Teflon Tape vs Joint Compound

Discussion in 'Plumbing Forum, Professional & DIY Advice' started by PaulHG, Apr 3, 2006.

  1. PaulHG

    PaulHG New Member

    Messages:
    35
    Just a curiosity question from a total novice.
    What little pipe work I have had to do I have always preferred teflon tape just because it was less messy --
    But the guy at the Orange box recommende joint compound (RectorSeal 5) so I gave it a try.
    Pretty much every joint I made with joint compound - leaked - and I went back and used teflon tape -- leak gone.
    I am SURE part of the issue is user error --
    But -- is one generally considered superior in making leak free connections?
  2. jadnashua

    jadnashua Retired Defense Industry Engineer xxx

    Messages:
    22,273
    Location:
    New England
    Some plumbers use both. If applied properly and the connection is tightened enough and you (may have to) wait a little, either should work. With the tape, you should be able to open things up right away, I'm not sure about the pipe dope; have to read the instructions carefully.
  3. Winslow

    Winslow Plumber

    Messages:
    450
    Location:
    Hawaii
    i use teflon tape for small joints (up too 1"). teflon paste on larger joints. It essentially does the same, but past is more practical on large joints.
  4. Gary Swart

    Gary Swart In the Trades

    Messages:
    7,387
    Location:
    Yakima WA
    I used to use tape and had little problem, but to me, pipe dope is easier. True, it is a bit messy, but tape has to be wrapped just right or it doesn't seal. I know some use both, and that's their choice, but I like the dope alone.
  5. hj

    hj Moderator & Master Plumber Staff Member

    Messages:
    27,062
    Location:
    Cave Creek, Arizona
    compound

    I have used dope alone for over 50 years and it has served faithfully. If you had problems it was user error. I only use tape for PVC threaded connections.
  6. Cass

    Cass Plumber

    Messages:
    5,980
    Location:
    Ohio
    hj- what compound do you like. Gasoila is my favorite but is a little pricy. It sticks to everything. Even hard to get off hands.
  7. PaulHG

    PaulHG New Member

    Messages:
    35
    Re HJ
    Readily acknowledged - plumbing NOT my strong suit - :eek:
    My guess is Jad is right - I didn't let it set enough.

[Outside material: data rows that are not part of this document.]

{"formula": "GaAs", "sg": "F-43m", "case": "ordered alloy with Sc on 1 of 8 Ga sites, neutral Ga7ScAs8 cell of symmetry F-43m, in tension along [111], other stresses relaxed", "xc": "HSE06 on r²SCAN geometries", "remark": "on a coarse k-mesh that may miss the band edges", "band gap at the r2SCAN peak stress (highest occupied to lowest unoccupied level, zero if the solute adds carriers) [eV]": 0.37}
{"formula": "Σ17(410)[001] STGB in diamond-cubic Ge", "xc": "DFT-HSE06", "remark": "from thin grains and few k-points, so it can be tenths of an eV off", "theoretical band-gap energy [eV]": 0.87, "highest filled level measured from the bulk valence band maximum [eV]": -0.28, "lowest unoccupied level measured from the bulk CBM [eV]": -0.12}
{"formula": "InP", "sg": "F-43m", "case": "under equibiaxial tensile strain in the (100) plane, relaxed along the normal", "xc": "HSE06 on r²SCAN geometries", "remark": "on a coarse k-mesh that may miss the band edges", "band-gap energy at the highest point of the r2SCAN stress–strain curve [eV]": 0.00}
{"formula": "Al₂O₃", "sg": "R-3c", "case": "(10-11) cleavage, corundum-type, cut across the 0.44 Å interlayer gap, O/O terminations", "xc": "DFT-r2SCAN", "remark": "on a k-mesh that may miss the band edges", "theoretical bandgap at a rigid opening displacement of 0.15 Å [eV]": 6.87, "theoretical bandgap at a rigid opening displacement of 0.3 Å [eV]": 6.39, "theoretical bandgap at a rigid opening displacement of 0.45 Å [eV]": 5.85, "theoretical bandgap at a rigid opening displacement of 0.51 Å [eV]": 5.62, "theoretical bandgap at a rigid opening displacement of 0.6 Å [eV]": 5.28, "theoretical bandgap at a rigid opening displacement of 0.8 Å [eV]": 4.57}
{"formula": "HfO₂", "sg": "P2₁/c", "case": "monoclinic baddeleyite phase, a < b < c, β = 100°, sheared on the (101) plane in the [010] direction, other stresses relaxed to zero", "xc": "HSE06 on r²SCAN geometries", "remark": "on a coarse k-mesh that may miss the band edges", "band-gap energy at the highest point of the r2SCAN stress–strain curve [eV]": 6.16}
{"formula": "GaN", "sg": "P6₃mc", "case": "ordered substitutional alloy with In occupying 1/4 of the Ga sites, hexagonal wurtzite, P3m1-symmetric Ga₃InN₄ cell with no net charge, containing pure In (0001) atomic layers, stretched along [0001], free of lateral and shear stress", "xc": "DFT-r2SCAN", "remark": "on a k-mesh that may miss the band edges", "theoretical band gap at 12.5% tensile strain (highest occupied to lowest unoccupied level, zero if the solute adds carriers) [eV]": 0.00, "theoretical band gap at 14% tensile strain (highest occupied to lowest unoccupied level, zero if the solute adds carriers) [eV]": 0.00, "theoretical band gap at 14.6% tensile strain (highest occupied to lowest unoccupied level, zero if the solute adds carriers) [eV]": 0.00, "theoretical band gap at 15% tensile strain (highest occupied to lowest unoccupied level, zero if the solute adds carriers) [eV]": 0.00, "theoretical band gap at 15.6% tensile strain (highest occupied to lowest unoccupied level, zero if the solute adds carriers) [eV]": 0.00, "theoretical band gap at 16.2% tensile strain (highest occupied to lowest unoccupied level, zero if the solute adds carriers) [eV]": 0.00}
{"formula": "(-101) twinning interface in monoclinic ZrO₂", "xc": "DFT-HSE06", "remark": "from thin grains and few k-points, so it can be tenths of an eV off", "theoretical band-gap energy [eV]": 5.12, "highest filled level measured from the bulk valence band maximum [eV]": 0.08, "lowest unoccupied level measured from the bulk CBM [eV]": -0.03}
{"formula": "Si", "sg": "Fd-3m", "case": "strained along the (110) plane normal, no lateral cell relaxation", "xc": "HSE06 on r²SCAN geometries", "remark": "on a coarse k-mesh that may miss the band edges", "band-gap energy at the highest point of the r2SCAN stress–strain curve [eV]": 0.06}
{"formula": "C", "sg": "Fd-3m", "case": "(111)[11-2] shear superimposed on a constant hydrostatic tensile stress of 2 GPa, other stress components relaxed, stress and strain relative to the hydrostatic state", "xc": "HSE06 on r²SCAN geometries", "remark": "on a coarse k-mesh that may miss the band edges", "band-gap energy at the highest point of the r2SCAN stress–strain curve [eV]": 0.00}
{"formula": "AlN", "sg": "P6₃mc", "case": "wurtzite, (0001)[2-1-10] shear, all other stress components relaxed", "xc": "HSE06 on r²SCAN geometries", "remark": "on a coarse k-mesh that may miss the band edges", "band-gap energy at the highest point of the r2SCAN stress–strain curve [eV]": 4.63}
{"formula": "La2O3", "sg": "P-3m1", "case": "A-type structure, in shear on (10-11) along [-12-10], other stresses relaxed", "xc": "HSE06 on r²SCAN geometries", "remark": "the indices depend on the axes' setting, which may be turned 180° about c from the usual one; on a coarse k-mesh that may miss the band edges", "band-gap energy at the highest point of the r2SCAN stress–strain curve [eV]": 5.00}
{"formula": "TiSrO₃", "sg": "Pm-3m", "case": "cubic perovskite-type, shear loading on the (110)[1-10] system, other σ_ij = 0", "xc": "HSE06 on r²SCAN geometries", "remark": "in r2SCAN the structure is unstable, or nearly so, even before it's strained; on a coarse k-mesh that may miss the band edges", "band-gap energy at the highest point of the r2SCAN stress–strain curve [eV]": 2.79}
{"formula": "TiO₂", "sg": "P4₂/mnm", "case": "(100) cleavage, rutile structure, cleaved between atomic layers 0.50 Å apart, both surfaces O-terminated", "xc": "DFT-r2SCAN", "remark": "on a k-mesh that may miss the band edges", "theoretical bandgap at a rigid opening displacement of 1.05 Å [eV]": 2.32, "theoretical bandgap at a rigid opening displacement of 1.4 Å [eV]": 2.33, "theoretical bandgap at a rigid opening displacement of 1.9 Å [eV]": 2.33, "theoretical bandgap at a rigid opening displacement of 2.6 Å [eV]": 2.33, "theoretical bandgap at a rigid opening displacement of 3.6 Å [eV]": 2.34}
{"formula": "SiO₂", "sg": "P3₁21", "case": "α-quartz phase, sheared on the (01-11) plane in the [-12-1-3] direction, remaining stresses relaxed to zero", "xc": "DFT-r2SCAN", "remark": "the indices depend on the axes' setting, which may be turned 180° about c from the usual one; on a k-mesh that may miss the band edges", "theoretical E_gap (shear strain = 38.5%) [eV]": 5.34, "theoretical E_gap (shear strain = 42%) [eV]": 5.02, "theoretical E_gap (shear strain = 43%) [eV]": 4.91, "theoretical E_gap (shear strain = 43.8%) [eV]": 4.82, "theoretical E_gap (shear strain = 44.6%) [eV]": 4.71, "theoretical E_gap (shear strain = 45.5%) [eV]": 4.83}
{"formula": "InSb", "sg": "F-43m", "case": "in tension along [111], other stresses relaxed", "xc": "HSE06 on r²SCAN geometries", "remark": "on a coarse k-mesh that may miss the band edges", "band-gap energy at the highest point of the r2SCAN stress–strain curve [eV]": 0.00}
{"formula": "Σ3 (110) twist grain boundary in rock-salt MgO", "xc": "DFT-HSE06", "remark": "from thin grains and few k-points, so it can be tenths of an eV off; the two grains' band edges are offset, which narrows the gap", "theoretical band-gap energy [eV]": 4.64, "highest filled level measured from the bulk valence band maximum [eV]": 0.21, "lowest unoccupied level measured from the bulk CBM [eV]": -1.66}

    Computer geek by trade -- cabinet maker by hobby.
    General remodeler by necessity -
    This particular project - kinda got backed into this project -
    Started when my semi-significant other wanted a new tub surround
    which became a new tub
    which became reorient the tub -- TWICE
    which became - how about a new tile floor.

    Remind me again what I thought was so bad about living alone in an apartment.
  8. Cass

    Cass Plumber

    Messages:
    5,980
    Location:
    Ohio
    There is no "set" time for 99% of most pipe dope.

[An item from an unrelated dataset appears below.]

Calculations on Bi<sub>2</sub>PS<sub>3</sub>Sc<sub>6</sub> [C2/m] with DFT-r2SCAN yield a cell volume per atom of 20.9 Å^3/atom. With DFT-HSE06, we obtain for Au<sub>4</sub>SnSb (gold tin antimonide) [C2/m] a cell volume per atom of 21.2 Å^3/atom. With PET-OMAD-S+D3(BJ) (machine-learned potential), we obtain for TiAuIn intermetallic [F-43m] ((001) in-plane biaxial strain of +1%) a cell volume per atom of 19.9 Å^3/atom. Calculations on Ir2O3 [R-3c] with SCAN+rVV10 yield a cell volume per atom of 10.9 Å^3/atom. Calculations on Al2CS [P-4m2] (at 1.5 GPa) with PET-OMat-S (machine-learned potential) yield a cell volume per atom of 15.3 Å^3/atom. Calculations on Mn<sub>3</sub>Co intermetallic [Pm-3m] with DFT-r2SCAN (remark: doubtful) yield a cell volume per atom of 10.3 Å^3/atom. With SevenNet-l3i5 (machine-learned potential), we obtain for Ca<sub>2</sub>ZnAuN (calcium zinc gold nitride) [P4/mmm] a cell volume per atom of 19.3 Å^3/atom. Calculations on Mn2Fe4Al5Sn [Imm2] with DFT-PBEsol yield a cell volume per atom of 15.0 Å^3/atom. With mBEEF, we obtain for MnCo intermetallic [Pmma] ((001) in-plane biaxial strain of +0.5%) a cell volume per atom of 9.9 Å^3/atom. With r2SCAN+D3(BJ)-ATM, we obtain for CaSnAs<sub>2</sub> (calcium tin arsenide) [I-42d] a cell volume per atom of 29.0 Å^3/atom. Calculations on Hg<sub>7</sub>Se<sub>6</sub>Te [R3m] (2 GPa) with DFT-PBEsol yield a cell volume per atom of 28.6 Å^3/atom. Calculations on Nb<sub>3</sub>WS<sub>8</sub> (niobium tungsten sulfide) [C2/m] with r2SCAN+D3(BJ) yield a cell volume per atom of 18.8 Å^3/atom. With PET-OMat-S (machine-learned potential), we obtain for AgCdCuSe<sub>4</sub>Si [I-4] a cell volume per atom of 24.7 Å^3/atom. Calculations on antiperovskite AlCLa<sub>3</sub> with PET-OMat-S (machine-learned potential) yield a cell volume per atom of 28.1 Å^3/atom. Calculations on La<sub>2</sub>Zr<sub>2</sub>O<sub>7</sub> (lanthanum zirconium oxide) [C2/m] with PET-OMAD-S (machine-learned potential) yield a cell volume per atom of 18.4 Å^3/atom. In experiments on La2Zr2O7 (Fd-3m), the volume is 14.35 Å³/atom (diffraction). Calculations on alpha-Ga<sub>2</sub>O<sub>3</sub> [R-3c] with SevenNet-0 (machine-learned potential) yield a cell volume per atom of 10.1 Å^3/atom. In experiments on Ga2O3 (C2/m), the volume is 10.44 Å³/atom (273 K, diffraction). Calculations on InGa3AlN5 [R3m] with HISS yield a cell volume per atom of 11.7 Å^3/atom. Calculations on RuNi<sub>3</sub>Al<sub>4</sub> intermetallic [P4/mmm] with HISS yield a cell volume per atom of 12.0 Å^3/atom. Calculations on ordered CdGe<sub>0.5</sub>Si<sub>0.5</sub>P<sub>2</sub> [I-4] with DFT-PBEsol yield a cell volume per atom of 21.5 Å^3/atom. Calculations on ordered Ga<sub>0.75</sub>Al<sub>0.25</sub>As<sub>0.5</sub>Sb<sub>0.5</sub> [R3m] with Hartree-Fock yield a cell volume per atom of 26.9 Å^3/atom. Calculations on BaMg<sub>2</sub>N<sub>2</sub> (barium magnesium nitride) [P-3m1] with DFT-HSE06 yield a cell volume per atom of 15.6 Å^3/atom. Calculations on SrInAlTe<sub>4</sub> (strontium indium aluminum telluride) [P4/nbm] with PET-MAD-S 1.6 (machine-learned potential) yield a cell volume per atom of 35.5 Å^3/atom. Calculations on ordered RbNa<sub>0.5</sub>Li<sub>0.5</sub>S [P-4m2] with DFT-PBEsol yield a cell volume per atom of 25.2 Å^3/atom. Calculations on ordered YHf<sub>0.75</sub>Zr<sub>0.25</sub>Pb [C2/m] with DFT-PBEsol yield a cell volume per atom of 25.5 Å^3/atom. Calculations on Li3PO4 [P-43m] with DFT-r2SCAN yield a cell volume per atom of 15.2 Å^3/atom. In the lab, Li3PO4 (Pnma) shows a volume of 9.93 Å³/atom (diffraction). Calculations on Sr<sub>2</sub>BaGa intermetallic [P4mm] with SevenNet-0 (machine-learned potential) yield a cell volume per atom of 43.5 Å^3/atom. With DFT-PBEsol, we obtain for rocksalt PbSe a cell volume per atom of 28.4 Å^3/atom. When PbSe (Fm-3m) is measured, the volume is 28.67 Å³/atom (298 K, diffraction). Calculations on InGa<sub>3</sub>Al<sub>2</sub>N<sub>6</sub> (indium gallium aluminum nitride) [Cm] with DFT-r2SCAN yield a cell volume per atom of 11.7 Å^3/atom. Calculations on Hf<sub>2</sub>S<sub>2</sub>Se<sub>3</sub>TeV [Cm] with HSE06+D3(BJ) yield a cell volume per atom of 21.9 Å^3/atom. With DFT-PBEsol, we obtain for Cu<sub>2</sub>ZrSe<sub>3</sub> (copper zirconium selenide) [C2/m] a cell volume per atom of 20.3 Å^3/atom. With DFT-PBEsol, we obtain for AsBiMg<sub>2</sub>Rb<sub>2</sub> [P4mm] a cell volume per atom of 31.6 Å^3/atom. With DFT-PBEsol, we obtain for NaBeP [P63/mmc] a cell volume per atom of 16.9 Å^3/atom.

    The joint was not tight enough, too little or lousy pipe dope, bad threads or some combination of the 4.

    Teflon tape has more bulk and fills the threads more.

    My guess is not tight enough, thats why the teflon tape worked.
    Last edited: Apr 4, 2006
  9. PaulHG

    PaulHG New Member

    Messages:
    35
    Thanks Cass - that is a possibility too -
    I had been warned - also by the guy at the orange box --not to OVERtighten and strip threads -
    So I stopped at about a turn and a half past hand tight
  10. hj

    hj Moderator & Master Plumber Staff Member

    Messages:
    27,062
    Location:
    Cave Creek, Arizona
    joint

  11. PaulHG

    PaulHG New Member

    Messages:
    35
    TOTALLY agree on the level of 'expertise' in big box stores (orange or blue or any other color)
    I USUALLY ask straight out - if they have had exprience plumbing (or flooring or whatever I am asking help on) - RARELY some do -- most are honest enough to admit when they don't.
    This time I took what he said at face value - although it DID sound kinda squirelly to me.
    Sometimes its best to go with your gut -
    Thanks for letting me know that this time -- I should have.
  12. Cal

    Cal New Member

    Messages:
    228
    Location:
    Northern Virginia
    Dope on some , tape on others . If I'm going to be heating a joint,ONLY DOPE.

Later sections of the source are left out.